In his nearly two-hour address at the Communist Party congress, Mr. Xi emphasized the importance of technological innovation, but made strong indications that the state, not private industry, would guide key initiatives. Making only oblique references to broader tech clashes with the United States, he called for China to cultivate talent and fund basic scientific research as it seeks to increase its global competitiveness.

“Xi didn’t quite frame China’s path forward as a competition between China and the West, but rather as a storm of external pressures to be weathered,” said Kendra Schaefer, head of tech policy at Trivium China, a research group.

For China’s beleaguered internet industry, there was little indication that a series of strict new rules focused on cybersecurity, data protection and monopoly behavior would change.

Mr. Xi praised the direction of the internet environment, noting that the “cyber ecology continued to improve.” It was a signal that strict censorship and the use of the internet to spread propaganda would not lessen.

Five years ago, he called for developing a “market-oriented system for technological innovation.” This time, he focused on “national strategic needs,” a strong signal that the government will play the leading role in innovation initiatives going forward.

Instead of the web, Mr.
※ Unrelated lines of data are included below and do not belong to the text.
Estimates, from a fitted model

Short answer: ML-estimated melting temperature of ordered ScAl1.5In1.5O6 is 2100 K.
In addition, the ML-estimated melting point T_m of LaZn0.8Cd0.2O3.15 is 1800 kelvins.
crystal; symmetry; method; me* [m₀]
Cs7Li3Au2Br8; C2/c; ML-r2SCAN+rVV10; 1.2
CaMg2O4; P-1; ML-r2SCAN+U; 1.1
NaKCdF4; Imma; ML-r2SCAN; 0.6
BaMg(SO4)2; Pmmm; ML-r2SCAN; 0.5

Properties predicted by machine learning for known or invented materials (not simulated directly)

ML-DFT (r2SCAN) run on LaCu2InO4 [P-3m1] finished: predicted V(∂E_g^dir/∂V) = -4.29 eV
ML-r2SCAN+rVV10 run on CdNaSnTe [#2] finished: predicted V(∂E_g^dir/∂V) = -0.49 eV
ML-DFT (r2SCAN) run on BaH8Sb2 [#12] finished: predicted V(∂E_g^dir/∂V) = 1.66 eV
ML-r2SCAN+rVV10 run on Br5RbSrZn [#5] finished: predicted V(∂E_g^dir/∂V) = 0.10 eV
ML-r2SCAN+rVV10 run on C14H20N2S2 [P-1] finished: predicted V(∂E_g^dir/∂V) = 0.87 eV
ML-r2SCAN+U run on BiNi2O10P2Y [#11] finished: predicted V(∂E_g^dir/∂V) = -1.23 eV
ML-DFT (r2SCAN) run on rhodium(IV) fluoride (RhF4) [#43] finished: predicted V(∂E_g^dir/∂V) = 0.32 eV
ML-DFT (r2SCAN) run on O5RaZr2 [#5] finished: predicted V(∂E_g^dir/∂V) = 0.42 eV
ML-DFT (r2SCAN) run on Ba2RuO5 [I4mm] finished: predicted V(∂E_g^dir/∂V) = 0.54 eV
ML-DFT (r2SCAN) run on Ba2GeO6Te [#146] finished: predicted V(∂E_g^dir/∂V) = 2.32 eV
ML-r2SCAN+U run on Ba3CdCo2O24Se6 [#15] finished: predicted V(∂E_g^dir/∂V) = -0.28 eV
ML-r2SCAN+rVV10 run on S6TiZr2 [#12] finished: predicted V(∂E_g^dir/∂V) = 2.92 eV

A fitted model's guesses for possibly hypothetical materials (not simulated directly)

Y(0001)–single-layer MoSSe (Se side down) interface
functional: ML-r2SCAN+rVV10 with HSE06 band edges
remark: this method failed a lab check
electron barrier: 0.6 eV

Mg-Pt-Sn compound Mg₃PtSn₅ (I4̄2m, No. 121)
functional: ML-r2SCAN
shear modulus: 14 GPa

RbLuO₂(0001) contacted by IrO₂(100)
functional: ML-r2SCAN+rVV10 with HSE06 band edges
remark: this method failed a lab check
electron barrier: 4.3 eV

ordered Mg₀.₇₅Hg₀.₂₅Se (P4̄3m, No. 215), Au at the Hg position
functional: ML-r2SCAN+rVV10 with HSE06 band edges
remark: further charges may be stable
transition level above valence band (0/-1): 1.2 eV

Mg(101̄0)–single-layer SnS₂ interface
functional: ML-r2SCAN+rVV10
unrelaxed work of separation: 7.2 J/m²

non-crystalline Si₀.₄₄Nb₀.₄₅Y₀.₁₁O₂.₁₇
functional: ML-HSE06
remark: a learned potential made the glass
estimated gap with tail states: 4.6 eV

BL ThS₂
functional: ML-r2SCAN+rVV10
remark: this method failed a lab check
work of separation: 0.35 J/m²

lithium zirconium vanadium oxide LiZrVO₅ (C2/c, No. 15)
functional: ML-HSE06
estimated band gap: 4.2 eV

ErH₂ contact to InAlAs₂(110)
functional: ML-r2SCAN with HSE06 band edges
remark: this method failed a lab check; 4f levels left out
electron barrier: 0.3 eV

B4 Be3 O16 Sc5 (P1, No. 1)
functional: ML-HSE06
estimated band gap: 1.7 eV

C12H24Br3O12Tb (R3)
functional: ML-r2SCAN+rVV10
hole mass: 9 m_e

amorphous Mo57La43 oxide
functional: ML-r2SCAN+rVV10
remark: a learned potential made the glass
formation energy: -2.9 eV/atom

Ni2TiSn (Fm-3m), (111) surface
functional: ML-r2SCAN+rVV10
work function: 4.8 eV

iron indium iridium oxide Fe₂InIrO₆ (P1, No. 1)
functional: ML-HSE06
estimated band gap: 1.6 eV

sodium aluminum fluoride Na₂AlF₅ (Immm, No. 71)
functional: ML-r2SCAN
hole mass: 7 m_e

Ge2 Mg1 O8 Sr3 (P3̄m1, No. 164)
functional: ML-r2SCAN
bulk modulus: 102 GPa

Predictions of a model fitted to DFT for real and hypothetical materials (not first-principles results):

GaN(10-10) contacted by Y3Si5 | ML-r2SCAN | interface energy E_int: 0.3 J m⁻²
K2HgPt(CN)6·2H2O (space group P21/c) | ML-DD-r²SCANH with spin-orbit coupling | estimated E_gap: 5.2 eV
Bi1 Ni2 S1 (space group P4/nmm, no. 129) | ML-HSE06 | estimated E_gap: 0.0 eV
Cr2O3 (space group R-3c) | ML-HSE06 | high-frequency dielectric constant ε∞: 5.2
pyrochlore neodymium dititanate (100) surface | ML-r2SCAN (remark: 4f levels left out) | valence band maximum below the vacuum level: 5.9 eV
Al11Ge6Se34S49 glass | ML-HSE06 (remark: a learned potential made the glass) | estimated band gap excluding tail states: 2.4 eV
amorphous La72P28 oxide | ML-r²SCAN+rVV10 (remark: a learned potential made the glass) | modulus of elasticity in tension: 70 GPa
Pr3HfAs2F7 (space group R3m) | ML-r2SCAN | static k value: 30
Estimates from a network trained on simulations for materials that may not exist (not simulated directly):

| crystal | symmetry | functional | remark | result |
|---|---|---|---|---|
| amorphous Ta50Ti45La5 oxide | - | ML-r²SCAN+rVV10 | a learned potential made the glass | density 6.19 g/cm³ |
| interface between SbSi and a-Al2O3 | - | ML-r2SCAN meta-GGA | a learned potential made the glass; this method failed a lab check | effective work function 4.35 eV |
| RbCoBaF6 | C2 | ML-HSE06 hybrid DFT | - | predicted band gap 4.06 eV |
| CdCo4HgSe8 | P2_1 | ML-r2SCAN meta-GGA | without LO-TO splitting | top optical phonon 285 cm⁻¹ |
{"formula": "hexagonal Zr(0001)/orthorhombic Pd7Se4(110) stack", "xc": "ML-r2SCAN+rVV10", "closest atomic contact across the interface [Å]": 2.5}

Output of a DFT surrogate for real and hypothetical materials (not first-principles results)

formula & space group & theory & modulus of rigidity [GPa] \\
\hline
AuCa4Sb3 & P2_12_12_1, no. 19 & ML-r2SCAN meta-GGA & 24.2 \\
La9TeP7 & C2/m & ML-r2SCAN meta-GGA & 40.5 \\
Hf5N6Zr & P-3m1, no. 164 & ML-DFT-LDA & 175 \\
Ca3Ir6O19Rb & R3, no. 146 & ML-r2SCAN meta-GGA & 49 \\
Th2Mo3CSe3I4 & P31m & ML-DFT (PBEsol) & 13.6 \\
Bi2C3HfTi & R-3m, no. 166 & ML-r2SCAN+rVV10 & 41.4 \\
Ba3BiSb2Sc & C2/m, no. 12 & ML-r2SCAN meta-GGA & 12.0 \\
AsGeP2Sn2 & Fmm2, no. 42 & ML-r2SCAN meta-GGA & 39.0 \\
Ti5Cu8Zn3 & Pm-3m & ML-r2SCAN meta-GGA & 49.1 \\
As3Hf3HgMg2P3 & Cm, no. 8 & ML-r2SCAN meta-GGA & 44.3 \\
Mg(BF4)F & P21/c & ML-r2SCAN+U & 26.5 \\
AcGe3Pt & I4/mmm, no. 139 & ML-r2SCAN+rVV10 & 52 \\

| Compound | Symmetry | Method | Remark | Predicted band gap [eV] |
|---|---|---|---|---|
| K14Ni9HgF41 | P4/mmm | ML-HSE06 | - | 0.51 |
| GaCAsO6 | P-31c | ML-HSE06 | - | 4.55 |
| monoclinic MgScAl<sub>3</sub>O<sub>7</sub> | Cc, No. 9 | ML-HSE06 | - | 6.08 |
| Li3MnH6 | Fm-3m | ML-HSE06 | - | 2.04 |
| tetragonal PdMn<sub>7</sub>S<sub>8</sub> | P-4, No. 81 | ML-HSE06 | - | 0.85 |
| MgAs2O6 | P42/mnm | ML-HSE06 | - | 2.88 |
| monoclinic UTiCl<sub>6</sub> | C2/m, No. 12 | ML-HSE06 | - | 1.69 |
| orthorhombic Hf<sub>5</sub>Sc<sub>10</sub>Sn<sub>5</sub>Te<sub>12</sub>Se<sub>18</sub> | Cmcm, No. 63 | ML-HSE06 | - | 0.90 |
| orthorhombic CsAgScTe<sub>3</sub> | Cmc2<sub>1</sub>, No. 36 | ML-HSE06 | - | 0.00 |
| orthorhombic RhGaSb | Pbca, No. 61 | ML-HSE06+D3 | - | 0.00 |
| orthorhombic K<sub>3</sub>Rb<sub>2</sub>EuAg<sub>2</sub>Sb<sub>3</sub> | I222, No. 23 | ML-HSE06 | - | 1.23 |
| orthorhombic RbLaSiO<sub>4</sub> | P2<sub>1</sub>2<sub>1</sub>2<sub>1</sub>, No. 19 | ML-HSE06 | - | 6.51 |
| orthorhombic BaSnGeVN<sub>5</sub> | P2<sub>1</sub>2<sub>1</sub>2<sub>1</sub>, No. 19 | ML-HSE06 | - | 2.95 |
| rhombohedral Fr<sub>2</sub>RbTl<sub>2</sub>Br<sub>5</sub> | R3, No. 146 | ML-HSE06 | - | 4.13 |
| orthorhombic sodium cadmium orthophosphate | Pnma, No. 62 | ML-HSE06 | - | 4.90 |
| hexagonal AgCuGa<sub>2</sub>O<sub>4</sub> | P-6m2, No. 187 | ML-HSE06 | - | 1.60 |
| tetragonal CdZn<sub>2</sub>F<sub>6</sub> | P4<sub>2</sub>/mnm, No. 136 | ML-HSE06 | - | 5.53 |
| triclinic Ta<sub>2</sub>CoIrSn<sub>2</sub> | P-1, No. 2 | ML-HSE06 | - | 1.32 |
| C3H10Br5Hg2N | Cc | ML-HSE06 | - | 3.63 |
| orthorhombic MgHf<sub>3</sub>O | Cmcm, No. 63 | ML-HSE06 | - | 0.00 |
| cubic Li<sub>3</sub>VTe<sub>4</sub> | P-43m, No. 215 | ML-HSE06 | - | 1.63 |
| cubic Nd<sub>2</sub>Pt<sub>2</sub>O<sub>7</sub> | Fd-3m, No. 227 | ML-HSE06 | 4f levels left out | 2.71 |
| Ca3CoMnO6 | C2/c | ML-HSE06 | - | 3.60 |
| Ba2ScWO6 | R-3m | ML-HSE06 | - | 0.73 |
| monoclinic CrMo<sub>3</sub>Au<sub>2</sub>F<sub>21</sub> | C2/c, No. 15 | ML-HSE06 | - | 1.53 |
| triclinic MnNi<sub>2</sub>AgSb<sub>2</sub>S<sub>2</sub>O<sub>14</sub> | P1, No. 1 | ML-HSE06 | - | 1.95 |
| orthorhombic SiAs<sub>4</sub>S<sub>8</sub> | Pbcm, No. 57 | ML-HSE06 | - | 1.93 |
| monoclinic ZrTiRh<sub>2</sub>Sb<sub>2</sub> | Pm, No. 6 | ML-HSE06 | - | 1.45 |
| triclinic C<sub>24</sub>H<sub>20</sub>BrNO<sub>3</sub> | P1, No. 1 | ML-HSE06 | - | 3.68 |
| monoclinic In<sub>3</sub>FeTi<sub>2</sub>Se<sub>10</sub> | Cm, No. 8 | ML-HSE06 | - | 0.71 |
| tetragonal Sr<sub>2</sub>CaSiO<sub>5</sub> | P4/ncc, No. 130 | ML-G0W0 with spin-orbit coupling | - | 6.56 |
| trigonal AgCu<sub>3</sub>Se<sub>2</sub> | P-3m1, No. 164 | ML-DD-r²SCANH with spin-orbit coupling | - | 1.13 |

Xi focused on achievements elsewhere. He said that China had “joined the ranks of innovative countries,” but pointed mostly to state-backed projects, including manned spaceflight, aircraft manufacturing, biomedicine and supercomputing. In another nod to government-led innovation, he said China would move fast to launch major national projects that are strategic, big-picture and of long-term importance.

Notably missing from Mr. Xi’s list of accomplishments were microchips, where China has struggled to achieve its goal of freeing itself from reliance on foreign countries. Although Mr. Xi said China would speed its efforts to build self-reliance, new United States rules restricting Chinese microchip and supercomputer firms’ access to key tech are likely to bite hard in the coming years, said Paul Triolo, senior vice president for China at Albright Stonebridge Group, a strategy firm.

“Xi likely does not yet appreciate how serious the new U.S. moves are for China’s technology ambitions. When the leadership chooses to respond after the party congress, China could unleash some surprises of its own,” he said.